[libc-commits] [libc] e537c83 - [libc] Add basic support for calling host functions from the GPU

Joseph Huber via libc-commits libc-commits at lists.llvm.org
Wed Jul 19 08:11:58 PDT 2023


Author: Joseph Huber
Date: 2023-07-19T10:11:46-05:00
New Revision: e537c839757c6bae91bd5adbf65eb4e06a040840

URL: https://github.com/llvm/llvm-project/commit/e537c839757c6bae91bd5adbf65eb4e06a040840
DIFF: https://github.com/llvm/llvm-project/commit/e537c839757c6bae91bd5adbf65eb4e06a040840.diff

LOG: [libc] Add basic support for calling host functions from the GPU

This patch adds the `rpc_host_call` function as a GPU extension. This is
exported from the `libc` project to use the RPC interface to call a
function pointer via RPC any copying the arguments by-value. The
interface can only support a single void pointer argument much like
pthreads. The function call here is the bare-bones version of what's
required for OpenMP reverse offloading. Full support will require
interfacing with the mapping table, nowait support, etc.

......

## About this task
Using the commit message about calling host functions from the GPU, explain in one to three sentences why the function call in this patch does not yet give full support for OpenMP reverse offloading.

......

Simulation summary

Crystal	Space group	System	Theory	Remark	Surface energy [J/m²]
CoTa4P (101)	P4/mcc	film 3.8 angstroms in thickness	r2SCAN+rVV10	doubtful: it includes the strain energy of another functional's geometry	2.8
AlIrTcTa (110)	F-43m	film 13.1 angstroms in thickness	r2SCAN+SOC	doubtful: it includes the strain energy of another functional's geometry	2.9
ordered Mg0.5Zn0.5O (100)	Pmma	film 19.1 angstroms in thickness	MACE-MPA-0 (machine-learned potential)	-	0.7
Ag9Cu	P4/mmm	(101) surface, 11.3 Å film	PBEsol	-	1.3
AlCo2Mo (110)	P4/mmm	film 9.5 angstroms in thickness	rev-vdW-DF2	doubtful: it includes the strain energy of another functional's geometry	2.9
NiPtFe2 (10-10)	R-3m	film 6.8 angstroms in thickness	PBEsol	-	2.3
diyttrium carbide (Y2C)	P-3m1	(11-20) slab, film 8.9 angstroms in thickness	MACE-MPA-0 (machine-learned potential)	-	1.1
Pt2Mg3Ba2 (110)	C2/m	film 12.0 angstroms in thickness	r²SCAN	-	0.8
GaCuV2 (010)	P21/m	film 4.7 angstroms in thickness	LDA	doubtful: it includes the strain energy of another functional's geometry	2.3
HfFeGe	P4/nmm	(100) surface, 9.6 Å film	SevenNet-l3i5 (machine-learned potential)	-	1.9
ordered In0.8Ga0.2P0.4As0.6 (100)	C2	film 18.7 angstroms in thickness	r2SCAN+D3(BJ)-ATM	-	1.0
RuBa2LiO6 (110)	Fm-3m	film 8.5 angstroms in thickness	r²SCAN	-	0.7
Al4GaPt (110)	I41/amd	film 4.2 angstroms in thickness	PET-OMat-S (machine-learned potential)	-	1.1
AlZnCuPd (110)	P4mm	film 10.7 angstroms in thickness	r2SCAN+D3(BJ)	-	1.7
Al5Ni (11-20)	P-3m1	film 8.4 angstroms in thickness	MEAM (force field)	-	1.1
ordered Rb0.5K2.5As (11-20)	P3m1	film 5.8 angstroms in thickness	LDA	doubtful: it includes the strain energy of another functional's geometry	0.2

......

## Solution below
The function call is only the bare-bones version of what OpenMP reverse offloading requires. Full support will also require interfacing with the mapping table, nowait support, and other work.